IT SEEMS that never a day passes without our media-obsessed Ministers popping up on well-known heavyweight political programmes such as the Lorraine Kelly show or Hole In The Wall to announce another “major initiative”.

It’s either creating non-jobs, tackling knife crime, or telling us we’re all fat and are going to die young (let’s face it – that seems like a decent option at the moment).

Wednesday’s Crackerjack pencil went to the ginger midget Hazel Blears, our Communities Secretary (no, I don’t know what one of those is either), who dismounted from her motorbike to announce that a crackdown on ‘Shameless’ families could see state officials turning up at people’s homes to get them out of bed for work and make sure their children go to school.

Here are the brave new words: “In a recession, there’s no space for freeloaders. We need a more muscular approach to the ways the state intervenes into deliberately-unemployed people’s lives.

“We should give local agencies and voluntary groups new powers to do whatever it takes to get people off the sofa and into a job.”

So let’s get this straight. It’s 7.30am outside a tower block on an inner city sink estate. Up above around 500 scrotes snore soundly, sated by Findus Crispy Pancakes, White Lightning, Tesco Value Fags and Freeview porn.

Suddenly a coach rolls up. It’s the Wakey Wakey Squad – 50-odd social workers, bailiffs and assorted Plod, all come to arouse the underclass to put them to work painting old ladies’ fences and scrubbing off graffiti.

So what happens next? Presumably they have to kick in a few doors to wake the heavy sleepers and drunks. Do they then wash and dress their children, stoke them up with Ready Brek and pack them off to school? Do they find the missing gym kit or write the notes excusing Tyrone from games because he’s got a verruca? And what do they do with the kids who are being hidden underneath a divan bed in a bizarre kidnap plot?

Do they then do the same to the adults, ignoring Frank Gallagher’s whining because his poached egg isn’t runny? How do you dress an uncooperative lowlife? Do you iron his hoodie and brush the dandruff off his baseball cap?

How can this possibly work? Have you ever heard of anything so daft in your life?

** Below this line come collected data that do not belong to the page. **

{"compound": "monoclinic Pd3Co2In2", "space_group": "C2/m", "system": "(100) plane strained biaxially by +3%, remaining dimensions unchanged", "method": "MVS", "magnetic moment [μB per atom]": 0.58}
{"compound": "cubic MoCo2Al", "space_group": "Fm-3m", "method": "TM", "magnetic moment [μB per atom]": 0.73}
{"compound": "orthorhombic VAu2", "space_group": "Cmcm", "system": "biaxially strained by +1.2% in the (010) plane", "method": "DFT (PBEsol)", "magnetic moment [μB per atom]": 0.00}
{"compound": "Rh2Ni3", "space_group": "Immm", "method": "DFT (r2SCAN)", "remark": "doubtful", "magnetic moment [μB per atom]": 0.85}
{"compound": "monoclinic CuGeF4", "space_group": "C2/c", "method": "PBEsol+U", "magnetic moment [μB per atom]": 0.17}
{"compound": "Fe9Al3O2", "space_group": "P-3m1", "method": "DFT (r2SCAN)", "magnetic moment [μB per atom]": 1.47}
{"compound": "rhombohedral Co3PtCu", "space_group": "R3m", "method": "EV93", "magnetic moment [μB per atom]": 1.09}
{"compound": "hexagonal CrPtAl", "space_group": "P6_3/mmc", "method": "LAK", "remark": "not the ground state", "magnetic moment [μB per atom]": 1.17}
{"compound": "trigonal Ni7Pd2", "space_group": "P-31m", "method": "GAM", "magnetic moment [μB per atom]": 0.62}
{"compound": "orthorhombic Co2NiSiO4", "space_group": "Fmm2", "method": "hybrid DFT (HSE06)", "magnetic moment [μB per atom]": 0.75}
{"compound": "BaGdS2", "space_group": "R-3m", "method": "SCAN+rVV10", "magnetic moment [μB per atom]": 1.80}
{"compound": "tetragonal VFe", "space_group": "P4/mmm", "method": "DFT (LDA)", "magnetic moment [μB per atom]": 0.73, "measured": "VFe (CuZn type, Pm-3m): saturation moment per atom = 0.49 μB (0 K, ordered state)"}
{"compound": "Fe3Pt2Pd3", "space_group": "P-4m2", "method": "DFT (r2SCAN)", "magnetic moment [μB per atom]": 1.40}
{"compound": "KLiMnCl6", "space_group": "P312", "method": "r²SCAN+rVV10", "magnetic moment [μB per atom]": 0.33}
{"compound": "tetragonal Mg5CrNi2O8", "space_group": "P4/mmm", "method": "hybrid DFT (HSE06)", "magnetic moment [μB per atom]": 0.47}
{"compound": "tetragonal CrCo4Al3", "space_group": "P4/mmm", "method": "DFT (PBEsol)", "magnetic moment [μB per atom]": 0.41}
{"compound": "monoclinic TiVO4", "space_group": "C2/m", "method": "DFT (LDA)", "magnetic moment [μB per atom]": 0.17}
{"compound": "cubic Cr3Au", "space_group": "Pm-3n", "system": "in the V3Au lattice", "method": "DFT (PBEsol)", "magnetic moment [μB per atom]": 0.00}
{"compound": "trigonal NiCoAl4", "space_group": "P3m1", "method": "DFT (r2SCAN)", "magnetic moment [μB per atom]": 0.15}
{"compound": "tetragonal BaCdMnZn2As2O2", "space_group": "I4mm", "method": "DFT (PBEsol)", "magnetic moment [μB per atom]": 0.51}
{"compound": "trigonal Ba2SrFe3O9", "space_group": "P-3m1", "system": "under +1.5% shear between [11-20] and [1-100]", "method": "DFT (PBEsol)", "magnetic moment [μB per atom]": 0.70}
{"compound": "cubic CrAl", "space_group": "Fd-3m", "method": "hybrid DFT (HSE06)", "magnetic moment [μB per atom]": 0.00}
{"compound": "tetragonal Cs2MnF2Br4", "space_group": "I4/mmm", "method": "WC", "magnetic moment [μB per atom]": 0.33}
{"compound": "NiAg3", "space_group": "P4/nmm", "method": "DFT (PBEsol)", "magnetic moment [μB per atom]": 0.10}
Simulation summary

## Ba₃LaS₄(110) surface (space group P2/c), 11.1 Å slab
HSE06 results
remark: doubtful: it includes the strain energy of another functional's geometry
surface energy: 0.6 J/m2

## FeNi₅(010) surface (space group Cmmm), 15.6 Å slab
LDA results
remark: doubtful: it includes the strain energy of another functional's geometry
surface energy: 3.1 J/m2

## Au6CuAl2 (space group Fmmm)
vdW-DF2 results
density of states within about 0.2 eV of the Fermi level: 0.278 states/eV per atom

## GeSi₄C₂ (space group Cm), neutral silicon vacancy (site 1 of 8), supercell of 42 atoms
r2SCAN results
largest shift of a host atom: 0.427 Å

## PdCu₃, film with its surfaces parallel to the (100) planes, thickness of about 7 Å, with substitution of the outermost Cu by Li
HSE06 results
work function: 3.5 eV

## IrNi (space group I41/amd), (001) surface, 7.5 Å film
r²SCAN+rVV10 results
remark: doubtful: it includes the strain energy of another functional's geometry
surface energy: 3.5 J/m2

## CuAsF₅ (space group C2/c), 2D sheet, 2-layer-thick film
r²SCAN+D4 results
remark: not the ground state
hole mass (harmonic mean over directions): 1.440 m_e
largest spin moment on one atom: 0.785 μB

## LiTl2FeF6 (space group Fm-3m), neutral F vacancy, 40-atom cell, from the pure elements
r2SCAN results
remark: doubtful: the run may have ended in a false, metastable or unconverged electronic or spin state
formation energy: 4.3 eV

DFT results

Calculations on Sr₂Cu₂O₅ (space group #55) with r²SCAN yield a D_calc of 5.75 g/cm^3, an energy relative to competing phases of 55 meV atom⁻¹, an E_coh of 4.61 eV atom⁻¹ and a DOS at E_F of 0.24 per eV per atom.
Calculations on AlSn₃Sb₃ (space group #156) with r2SCAN+rVV10 yield an average volume per atom of 29.1 Å3/atom.
Calculations on Zr₄MnSi(211) (space group #124) with r²SCAN yield an E_vac − E_F of 3.90 eV.
Calculations on Ti₄Ni₃Sn₄(100) (space group #215) (NM calculation) with r²SCAN yield an E_vac − E_F of 4.08 eV.
With the RPA on the bulk modulus (on r2SCAN's orbitals), we obtain for ordered CdSe₀.₂S₀.₈ (space group #160) a random phase approximation (RPA) bulk modulus B of 62 GPa.
With r²SCAN, we obtain for Ca2Zr2N2S3 (space group C2/m) a computed smallest direct gap of 2.74 eV.
With r²SCAN, we obtain for CaCl₂F₁₂ (space group #147) a D_calc of 2.52 g/cm^3, an energy relative to competing phases of 81 meV atom⁻¹ and an E_coh of 2.31 eV atom⁻¹.
Calculations on Na₂Mg(SO₃)₂·2H₂O (space group #2) with HSE06 yield a computed smallest direct gap of 6.66 eV.
Experimentally, In2Te3 (α, F-43m) has a band gap of 1.1 eV (298 K). With G₀W₀@r2SCAN, we obtain for In₂Te₃ (diindium tritelluride) (space group #9) (gap: G0W0, wavelength: 589, thickness: 500) a computed G₀W₀ quasiparticle gap to which the spectrum is aligned of 1.50 eV.
Calculations on Pd3C2 (space group C2/m) with r²SCAN yield an average volume per atom of 12.8 Å3/atom.
Calculations on LaMnCoSi₂ (space group #129) with r²SCAN yield a formation enthalpy of -0.65 eV atom⁻¹.
With PBEsol+DMFT at 600 K, paramagnetic, we obtain for La₃Cr₂N₆ (space group #139) (double counting: following, bands: pbesol, kelvin: 600) a computed paramagnetic-phase band gap from dynamical mean-field theory of 0.0 eV, a mass enhancement m*/m from DFT+DMFT of 1.50, a γ_DMFT per f.u. of 23.9 mJ/(mol K²), a largest long-lived local moment along one axis in paramagnetic DMFT of 0.64 Bohr magnetons and a highest DMFT-calculated instantaneous local moment along the quantization axis of 1.94 Bohr magnetons.
Calculations on BaNi₂HfO₆ (space group #1) with r2SCAN+U yield an average volume per atom of 12.2 Å3/atom.
Calculations on RhZrSbSe₅ (space group #2) with r2SCAN+rVV10 yield an average volume per atom of 25.5 Å3/atom.
With r2SCAN+rVV10, we obtain for WMo₂O₇ (space group #19) a D_calc of 7.19 g/cm^3, an energy relative to competing phases of 24 meV atom⁻¹, an E_coh of 6.24 eV atom⁻¹ and a DOS at E_F of 0.16 per eV per atom.
With r2SCAN+U, we obtain for Cu₄VO₄ (space group #12) a formation enthalpy of -1.14 eV atom⁻¹.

If we then multiply that one tower block requiring 50 public sector staff by the number of tower blocks in Britain, then add in every other slovenly abode on a dodgy estate across the nation, and you can see just how stupidly impractical this whole thing is.

It’s nonsense, blathered out by an idiot politician and unthinkingly reported by an increasingly under-resourced and amateurish national press. Did no one think to say: “Hang on, Hazel, how is this actually going to work?” No, of course not. The column inches are in the bag; the TV minutes have been logged by NuLabour’s media stormtroopers.

It demeans every other sensible policy that might, once in a blue moon, emanate from Westminster. And it demeans the noble craft of journalism, and as a hack that makes me very cross indeed.


* OVER THE past few months, I’ve been replacing any expired lightbulbs at Bentley Mansions with these new-fangled low-energy things.

It has to be said that they’re hopeless. They give off a horrible, dim, cold light; they’re twice as expensive as the normal ones; they flicker in a way that can cause migraines, nausea or even epileptic seizures; and if you break one they’ll fill your home with poisonous mercury gas and kill all your children.

But try to buy a traditional 100 watt bulb and you’ll struggle, because retailers have been bullied into adopting a ‘voluntary’ ban on them after Government pressure. Why so?

It appears that we blithely signed up to the ban during a European Union meeting in Brussels in March 2007, attended by Tony Blah. We also agreed to build thousands of wind turbines, give over millions of acres of productive farmland to growing ‘biofuels’, pay fines of millions of euros if Mrs Smethwick from 37B chucks an errant Brussels sprout into her ‘fortnightly’ bin, and to let Mr Berlusconi have first go on Lucy Pinder once she’s evicted from the Big Brother House.

I’ve followed this one through with assorted council officials. Once everyone sobered up after the lunchtime meeting, the rest of Europe waddled off home and said no more about it. Here, the policy was ruthlessly imposed despite it being impractical and unworkable.

So we now we are chucking away light bulbs that are tried and tested, that don’t make a silly buzzing sound, are cheaper, more effective, safer, don’t make anyone ill, and are probably more environmentally-friendly. And that, we are told, is progress.